Perhaps this entry should have a different title, something like "Back to the drawing board" or "SURELY you have your notes from rep class".    The entry itself comes from having remembered learning Beethoven's Seventh Symphony with Mr. G during my second year of graduate school.

This symphony holds a very special place in my heart:   shortly after I began studying the violin, my mother bought me a gift, that gift being a recording of this work.   While I do not remember the orchestra that was performing on that recording I do remember listening almost every day, finding myself spellbound every time I heard the second movement and trying to understand the third....Flash forward to last weekend, where for the second time this season Beethoven #7 was on a program, that time with the Roanoke Symphony Orchestra (the Delaware Symphony Orchestra performed Beethoven #7 in March of this year). 

Ah, the conundrum of being a human being:   I have to admit - humbly, that I found myself incredibly overwhelmed at the first page of this piece and its lines and lines of pianissimo spiccato, and as a human being I must also admit that I do have times during which I find myself unable to pass the overwhelm and really lean into the places that scare me - and yes, pianissimo spiccato scares me.   Or, should I say scared me until I found myself able to take a step both out of the stress and back in time to a series of lessons with Mr. Goldsmith.
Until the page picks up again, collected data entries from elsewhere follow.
DFT results

Crystal  Symmetry  Case  Theory  Atomic volume [A^3/atom]  expt.
ScAlB4  Pmmm  -  LDA  8.8  -
Ba3MoO6  C2/m  -  r2SCAN  16.9  -
Pt2CuAl  Pmmm  -  PBEsol  13.6  -
MgCdSi2P4  I-4  -  PET-MAD-S 1.6 (machine-learned potential)  21.1  -
YPdAg4  F-43m  -  r²SCAN+SOC  18.8  -
L12 Pt3Pb  Pm-3m  -  PBEsol  16.8  volume 16.71 Å³/atom (diffraction)
Ag2In2Se3S  Pm  +1% strain applied along the [010] axis  PBEsol  26.7  -
lithium antimonide  Fm-3m  -  PET-OMat-S+D3(BJ) (machine-learned potential)  16.0  volume 17.75 Å³/atom (diffraction)
NbTaW2Si2  Fmm2  -  r2SCAN  15.2  -
molybdenum(III) oxide  R-3c  +1% strain applied along the [11-20] axis  r2SCAN  10.5  -
B6P2AsSb3  P3m1  ε_biax = -2.4% in the (10-10) plane  PBEsol  14.4  -
HHgCl3  P-1  at 1.5 GPa  rVV10  22.4  -
Tl2CdZnF6  P4/mmm  -  r2SCAN  15.6  -
Mg2Lu2Zr  I4/mmm  -  PBEsol  24.4  -
ZnPbBiSb  Cc  -  SG4  33.5  -
zircon-type hafnium silicate  -  ε_biax = +2% in the (100) plane  WC  11.0  unstrained HfSiO4 (I41/amd): volume 10.73 Å³/atom (diffraction)
Ga4AlN4As  I-4m2  -  r²SCAN+SOC  13.0  -
AuBe  P213  -  PBEsol  12.6  volume 12.71 Å³/atom (diffraction)
TaCu3  P-6m2  -  MACE-MPA-0 (machine-learned potential)  13.9  -
Nb2CrRu  Fm-3m  -  r2SCAN  15.2  -
Nb2PtNi  I4/mmm  -  r²SCAN+rVV10  15.0  -
HfSnPt2Se8  P2/m  -  vdW-DF-cx  23.5  -
B5N2As3  R3m  pressurized to 3 GPa  HSE03  10.3  -
MgHf4Zn  P4/mmm  -  HSEsol  20.8  -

This moment of sentimentalia has proved useful in many ways - for one, I am now even more convinced of the adage "When the student is ready, the teacher will appear."     As we all began serious audition preparation, we were all assigned repertoire both by the late Raphael Fliegel and our respective teachers, and this was the fifth symphonic assignment that I received from Mr. Goldsmith (the first four having been the symphonies of Johannes Brahms).    Fortunately, at some point last weekend I remembered the HOURS I spent on this first page (albeit the first violin part) during the week between receiving the assignment and having the responsibility of delivering....

....and the memories of the lesson during which I received priceless advice on playing this symphony from Mr. Goldsmith may have saved my skin last weekend....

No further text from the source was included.